● Passage to read

== Segment start ==

L4 Vs L7

12 minute read

As many of the students who have studied computer science, networking is definitely a part that is very important, but easy to forget after graduation.

All the modern frameworks in different languages hide the details of networking from you, and you can use just 3 lines to make a HTTP call in Python.

import requests
r = requests.get(url)
print(r.text)

You take for granted that this is the ability provided, and may never remember those terminologies like physical layer, TCP handshake, etc. (Unless one day you were asked the question What happens when you type google.com in your browser and press Enter)

We are not going to cover that many details about networking in this article. But there is a key quesition that we should be able to answer, why do we introduce Istio for the first place?

Stories may vary for different organization, but I guess the main purpose of introducing Istio should have better traffic management in Kubernetes. The word “better” was emphasized because it’s not that kubernetes can not do traffic management. Kubernetes does provide traffic management, and in most senarios it works fine so that you do not need a better solution.

What exactly is Traffic Management in Kubernetes? Simply speaking, to control how requests will be routed to Pods.

Let’s take a look at a simple example. We first create a kubernetes deployment of nginx,

apiVersion: apps/v1
kind: Deployment
metadata:
  name: nginx-deployment
spec:
  replicas: 3
  selector:
    matchLabels:
      app: nginx
  template:
    metadata:
      labels:
        app: nginx
    spec:
      containers:
      - name: nginx
        image: nginx:latest

and create corresponding service for accessing the nginx http server.

apiVersion: v1
kind: Service
metadata:
  name: nginx-service
spec:
  selector:
    app: nginx
  ports:
    - protocol: TCP
      port: 80
      targetPort: 80
  type: ClusterIP

Three nginx-deployment pods will be created, and you try to test the nginx service by typing curl http://nginx-service.namepace.svc.cluster.local in any pod on the same kubernetes cluster. It would output “It Works!” as the default nginx response.

Traffic Management - Load balancing

How did the curl commmand reached the nginx-deployment pods? The curl command uses HTTP protocol, and it needs to establish a TCP connection to nginx-service.namepace.svc.cluster.local with 80 port. Since there are three nginx Pods, how does kubernetes decide which Pod’s nginx to connect?

Let’s see how it is working without Istio. As the native kubernetes service implementation, kube-proxy is responsible for the decision. Once nginx-service is created, kube-proxy takes care of following things:

  1. It creates IP address for the nginx-service and persist the record to kube-dns / core-dns, so when curl tries to resolve nginx-service.namepace.svc.cluster.local it will get an dedicated Service IP.
  2. Whenever a nginx Pod is created / deleted, become ready / unready, kube-proxy needs to add / remove the Pod from / to available candidates for nginx-service.
  3. Whenever a TCP connection is to be established to the service IP / port, kube-proxy needs to select one candidate from its internal maintained list.

This is so-called “Load Balancing”. The load balancing strategy may varies in different kubernetes versions, in high level it will do sort of “round robin” to let each of the Pod to be able to receive connections with even possibility (at best effort).

== Segment end ==

● Prompt
Please say whether each statement agrees with the text above on Kubernetes traffic management. Answer yes or no and quote the exact words that decide it.
1. Kubernetes offers no traffic management of its own.
2. The example results in three nginx-deployment pods.
3. Without Istio, kube-proxy decides which Pod receives a connection.

● Data provided
== Segment start ==

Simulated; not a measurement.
{"formula": "Mg2InGa", "space_group": "Fm-3m", "property": "optical response and colour of a metal", "method": {"name": "r²SCAN", "program": "dft", "known_error": "In our tests on 21 metals, its reflectance near 633 nm missed the measured one by 4 percentage points in the median, but by 19 to 28 in copper, TiN and AuAl₂, and in an earlier test by 38 in VN."}, "notes": ["The spectrum is that of independent particles, without local fields or spin–orbit coupling. The free electrons' damping isn't calculated, but taken as 0.1 eV. The transitions between bands are smeared by 0.1 eV, and their lifetimes, which would smooth peaks and dips, are left out.", "A reflectance is a flat surface's at normal incidence, and the colour is that of its mirror reflection in daylight. They and ε are means over polarisations. The film is free-standing and has that mean ε, and the sunlight is AM1.5G. The sphere is far smaller than the wavelength, and a value for a range is a mean over photon energy. The dip is the lowest clear local minimum from 390 to 750 nm, and its place is only rough.", "The lowest plasmon is taken as the first energy at which ε₁ rises through zero with an ε₂ under 2, or under 5 if that zero is sharp. The strongest peak of energy loss can lie far higher. Over 8 eV ε₁ often grazes zero, so the plasmon can be many eV wide, and another zero could have counted. Its energy hasn't been tested against measurement."], "caution": "The crystal's structure or ground state is in some doubt; see the notes after the results.", "structure": {"cell": {"a": 6.939}, "sites": [["Mg", "8c", 0.25, 0.25, 0.25], ["In", "4a", 0, 0, 0], ["Ga", "4b", 0.5, 0.5, 0.5]], "relaxed_in": "r²SCAN", "starting_structure": "a calculated one from the Alexandria database"}, "values": {"unscreened_plasma_energy_of_free_electrons_eV": 8.05, "lowest_plasmon_eV": 12.07, "interband_onset_eV": null, "reflectance_percent": {"450 nm": 81, "550 nm": 50, "633 nm": 94, "650 nm": 95}, "permittivity_at_633_nm": {"ε1": -17, "ε2": 2.5}, "dip_in_reflectance": {"wavelength_nm": 570, "reflectance_percent": 39}, "interband_ε2": {"0.5 eV": 146, "0.75 eV": 36, "1 eV": 14, "1.25 eV": 6.5, "1.5 eV": 3.5, "2 eV": 1.7, "3 eV": 9.9, "5 eV": 1.2}, "plasmonic_quality_−ε1/ε2_at_633_nm": 6.9, "colour_CIELAB": {"L*": 83, "a*": 23, "b*": -14, "C*": 27}, "sunlight_absorbed_by_an_opaque_piece_percent": 13, "daylight_through_a_10_nm_film_percent": 32, "absorption_of_a_small_sphere_in_water_um2_per_um3": {"400 to 700 nm": 9.3, "700 to 1350 nm": 0.4}, "mean_interband_ε2_from_800_to_2500_nm": 28}, "ground_state": {"method": "r²SCAN", "program": "dft", "energy_above_hull_meV_per_atom": 64, "magnetic_order": "none"}, "notes_on_the_results": {"notes": ["The mean ε₁ first rises through zero at 2.17 eV, but with an ε₂ of 8.5 that is too damped to count as a plasmon. The lowest zero that is sharp, or has little loss, is the plasmon at 12.07 eV.", "Up to 8 eV, the mean ε₂ of the transitions between bands has a local peak of 32 at 2.5 eV. It is already over 1 at 0.3 eV, the lowest energy that is looked at, so no onset is given. A clear window, in which it stays under 1 just above the plasmon, is looked for only where the plasmon lies under 5 eV.", "Between 0.5 and 5 eV, a small sphere of it in water absorbs with its most prominent peak at 2.12 eV, where its cross-section for each volume is 47 μm² per μm³ and ε is −4.6 + 4.6i. By 5 eV that cross-section has risen further, to 70. The sphere's plasmon needs ε₁ near −3.5 and a small ε₂.", "The remaining notes are on the crystal's structure and ground state.", "Another structure of this formula, one from Alexandria in space group P4/mmm, lies 23 meV per atom below the crystal."]}, "run_times": {"this_property": ["r²SCAN single point with independent-particle optics (4 atoms, 9×9×9 k-mesh, 50 bands, k·p interpolation between the k-points): 28 s on 4 vCPUs (Intel Xeon)."]}}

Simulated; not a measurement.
{"formula": "SrB2TeO6", "space_group": "R-3", "property": "elastic stiffness", "method": {"name": "r²SCAN, from the stresses under strains of about 1% with the atoms relaxed, at 0 K", "program": "dft", "known_error": "In our tests of r²SCAN on semiconductors and insulators without moments, the bulk modulus was typically 6% from the measured one (167 crystals), and the shear modulus 4%, mostly too high (57)."}, "notes": ["The constants are the independent ones, in Voigt's notation, with x along a and y in the plane of a and b.", "The first three moduli are a polycrystal's, as Hill's means of Reuss's and Voigt's bounds, and they give the sound speeds and the Debye temperature. The hydrostatic bulk modulus is a single crystal's, in the limit of zero pressure. The minimum conductivity is Cahill's estimate of what vibrations alone would carry in the same solid fully disordered, at high temperature, and isn't the crystal's.", "An elastically stable crystal can still have unstable vibrations.", "The values leave out spin–orbit coupling.", "The remaining notes are on the crystal's structure and ground state.", "The gap in r²SCAN is typically 20 to 30% too narrow, by our tests.", "With spin–orbit coupling a gap in r²SCAN is usually too narrow, so it needn't be nearer the real one than the gap without."], "values": {"bulk_modulus_GPa": 106, "shear_modulus_GPa": 40.3, "young_modulus_GPa": 107, "poisson_ratio": 0.33, "elastically_stable": true, "elastic_constants_GPa": {"C11": 202, "C12": 84.3, "C13": 78.2, "C33": 114, "C44": 39.0, "C14": 19.5, "C15": -12.4}, "density_g_per_cm3": 4.33, "hydrostatic_bulk_modulus_GPa": 101, "bulk_modulus_bounds_GPa": [101, 111], "shear_modulus_bounds_GPa": [34.8, 45.9], "universal_anisotropy_index": 1.7, "bulk_over_shear_modulus": 2.63, "young_moduli_along_x_y_z_GPa": [120, 120, 70.8], "linear_compressibilities_along_x_y_z_per_TPa": [1.74, 1.74, 6.41], "longitudinal_sound_speed_km_per_s": 6.08, "transverse_sound_speed_km_per_s": 3.05, "mean_sound_speed_km_per_s": 3.43, "debye_temperature_K": 436, "minimum_lattice_thermal_conductivity_W_per_m_K": 1.2}, "structure": {"cell": {"a": 5.049, "c": 17.365}, "sites": [["Sr", "3a", 0, 0, 0], ["B", "6c", 0, 0, 0.2394], ["Te", "3b", 0, 0, 0.5], ["O", "18f", 0.0322, 0.2876, 0.2418]], "relaxed_in": "r²SCAN", "starting_structure": "a calculated one from the Open Quantum Materials Database"}, "ground_state": {"method": "r²SCAN", "program": "dft", "energy_above_hull_meV_per_atom": 135, "magnetic_order": "none"}, "run_times": {"this_property": ["r²SCAN relaxation in a fixed cell for the elastic constants, 5 runs (10 atoms, 196 k-points): from 5 s (1 step) to 17 s (5 steps) on 16 vCPUs (AMD EPYC), summing to 59 s."]}}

== Segment end ==

● Response box
1. No: "Kubernetes does provide traffic management".
2. Yes: "Three nginx-deployment pods will be created".
3. Yes: "Let’s see how it is working without Istio. As the native kubernetes service implementation, kube-proxy is responsible for the decision."